Oddly hipe doesn't seem to be enabled on my i386 even though
I compiled it the same way as the amd64 version.
As an added bonus, I was stearing clear of hipe because I had
read somewhere that there was problems with running it on
a xen instance (due to the threading library used if I recall).
However, the amd64 machine I just tried it on is a xen
instance, so that looks promising. So, thanks again!
Rory
Cheers Rusty, I took a shot at that, but no dice I'm afraid.
Actually, I ran into a problem on another project that led me to
this passage last week. I was trying to write something like
<<Data/binary, Pad:8>> = Payload.
but the compiler was complaing (as compilers do). What it was
trying to tell me was that a binary type must have a length
field unless it appears at the end of a <<binary>> pattern.
Sorry, when speaking about this stuff the term binary inevitably
gets overloaded. In essence, it was telling me I had to
do something like:
Length = size(Payload) - 1,
<<Data:(Length)/binary, Pad:8>> = Payload.
Something like that anyway. That's what the passage you quoted is
about - it's talking about using the binary type within a pattern.

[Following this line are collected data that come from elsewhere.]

Simulation summary

HSE06@PBE predicts that GaAlO$_3$ (No. 9) has a computed smallest direct gap of 5.229 eV. Experiment gives GaAlO3 (alloy, R-3c) a band gap of 6.45 eV (film, XPS energy-loss onset).
GGA-PBEsol predicts that a (11$\bar{2}$0)-oriented InGaAsP surface (No. 156) (6.2-Å-thick slab) has a computed smallest direct gap of 1.423 eV.
HSE gives a 2D sheet of platinum disulphide (No. 164) (1-layer) a computed smallest direct gap of 2.836 eV.
LDA predicts that a 2D sheet of PtPBr (No. 156) (N = 2 layers) has a computed smallest direct gap of 1.568 eV.
LDA (VWN) predicts that SnPtS$_4$ (No. 10) has a computed smallest direct gap of 0.988 eV.
r²SCAN gives a (001)-oriented hafnium titanate surface (No. 13) (5.1-Å-thick slab) a computed smallest direct gap of 3.356 eV.
HSEsol gives zirconium chloronitride (No. 166) a computed smallest direct gap of 3.205 eV. As measured, it has a smallest direct gap of 3.4 eV (at an unstated temperature, by optical absorption).
rev-vdW-DF2 gives GeSb$_2$S$_2$Te$_2$ (No. 160) a computed smallest direct gap of 0.773 eV.
HSE predicts that the (11-20) surface of CsRbTiF6 (P3m1) (12.1 Å film) has a computed smallest direct gap of 6.631 eV.
GGA-PBEsol gives the (001) surface of LiGaO2 (P41212) (9.6 Å film) a computed smallest direct gap of 2.657 eV. In experiments on bulk LiGaO2 (orthorhombic, Pna21), the band gap is 5.6 eV.
rev-vdW-DF2 predicts that a (001)-oriented orthorhombic barium dichloride surface (14.0-Å-thick slab) has a computed smallest direct gap of 4.886 eV.
r²SCAN predicts that a (11$\bar{2}$0)-oriented CdGa$_4$As$_4$S surface (No. 160) (4.0-Å-thick slab) has a computed smallest direct gap of 2.279 eV.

You must specify a length with it unless it's at the end of the
pattern.
Also, the defaults for items in a pattern are size 8 and type
integer - so I think my code is safe. Truth be told, if I
had to write that stuff for each term I'd probably just convert
the thing to a list and do matching that way. Yeah, I'm that
lazy :-)
Thanks again Rusty,
Rory
> The following code won't make real sense. The full scanner
> makes sense but this is only a mutated 10% of that. Sorry
> the code is so unintelligible - but on the bright side
> it fails more frequently and predictably than the full
> scanner does.
Thanks for the bug report. I was able to reproduce the crash
by running the scanner module. I'll start investigating it.
/Bjorn
--
Björn Gustavsson, Erlang/OTP, Ericsson AB
> The following code won't make real sense. The full scanner
> makes sense but this is only a mutated 10% of that. Sorry
> the code is so unintelligible - but on the bright side
> it fails more frequently and predictably than the full
> scanner does.
Again thanks for your bug report.
I have extended our test suites and corrected the bug. The correction will
be included in R12B-2.
Here is the correction:
*** erts/emulator/beam/beam_emu.c@@/OTP_R12B-1 Tue Feb 5 14:37:01 2008
--- erts/emulator/beam/beam_emu.c Mon Mar 3 16:21:22 2008
***************
*** 3471,3476 ****
--- 3471,3477 ----
ms = (ErlBinMatchState *) boxed_val(tmp_arg1);
dst = (ErlBinMatchState *) HTOP;
*dst = *ms;
+ *HTOP = HEADER_BIN_MATCHSTATE(slots);
HTOP += wordsneeded;
StoreResult(make_matchstate(dst), Arg(3));
Just applied the patch and everything works great now. Many thanks Bjorn!
Rory
Hello,
I'm seeing some problems with fprof on i386 (but not on amd64).
I'm not certain that the problem is related to this thread but
I think it might be since it's the same code that is effected.
Basically, fprof dies when it tries to load certain modules. It's
not just my own modules that causes this - here's what happens
when running fprof on http:request/1 on my machine:
%% -- START CODE -- %%
Erlang (BEAM) emulator version 5.6 [source] [async-threads:0]
[kernel-poll:false]
Eshell V5.6 (abort with ^G)
1> inets:start().
ok
2> fprof:apply(http, request, ["http://www.erlang.com"]).
Aborted
%% -- END -- %%
>From what I have seen, the modules that are effected can
only be profiled sucessfully if you load the module and its
dependencies before running fprof. The code that I posted
at the start of this thread (weird.erl and scanner.erl) is
effected by this problem so I'll use weird.erl in the
following examples:
%% -- START CODE -- %%
$ erl
Erlang (BEAM) emulator version 5.6 [source] [async-threads:0]
[kernel-poll:false]
Eshell V5.6 (abort with ^G)
1> l(weird).
{module,weird}
2> fprof:apply(weird, run, [1]).
ok
3> fprof:apply(weird, run, [1]).
ok
4> q().
ok
$ erl
Erlang (BEAM) emulator version 5.6 [source] [async-threads:0]
[kernel-poll:false]
Eshell V5.6 (abort with ^G)
1> fprof:apply(weird, run, [1]).
Aborted
%% -- END -- %%
Also, there is no weird:run/3, but I get the same result if I ask
fprof to call it:
%% -- START CODE -- %%
$ erl
Erlang (BEAM) emulator version 5.6 [source] [async-threads:0]
[kernel-poll:false]
Eshell V5.6 (abort with ^G)
1> fprof:apply(weird, run, [what, the, f]).
Aborted
%% -- END -- %%
Hipe is not supported on my i386 so I can't test with it.
This isn't really a problem for me as I can make warm-up
calls to my modules before profiling - probably a smart
thing to do anyway. Just thought it might be of interest.
Cheers.
Rory
> Erlang (BEAM) emulator version 5.6 [source] [async-threads:0]
> [kernel-poll:false]
>
> Eshell V5.6 (abort with ^G)
You should update to R12B-1. If I remember correctly, this was one of the
bug we fixed for the R12B-1 release.
Oops! I really thought I was using R12B-1 on this machine. I'm
all fixed now. Sorry about that.
Rory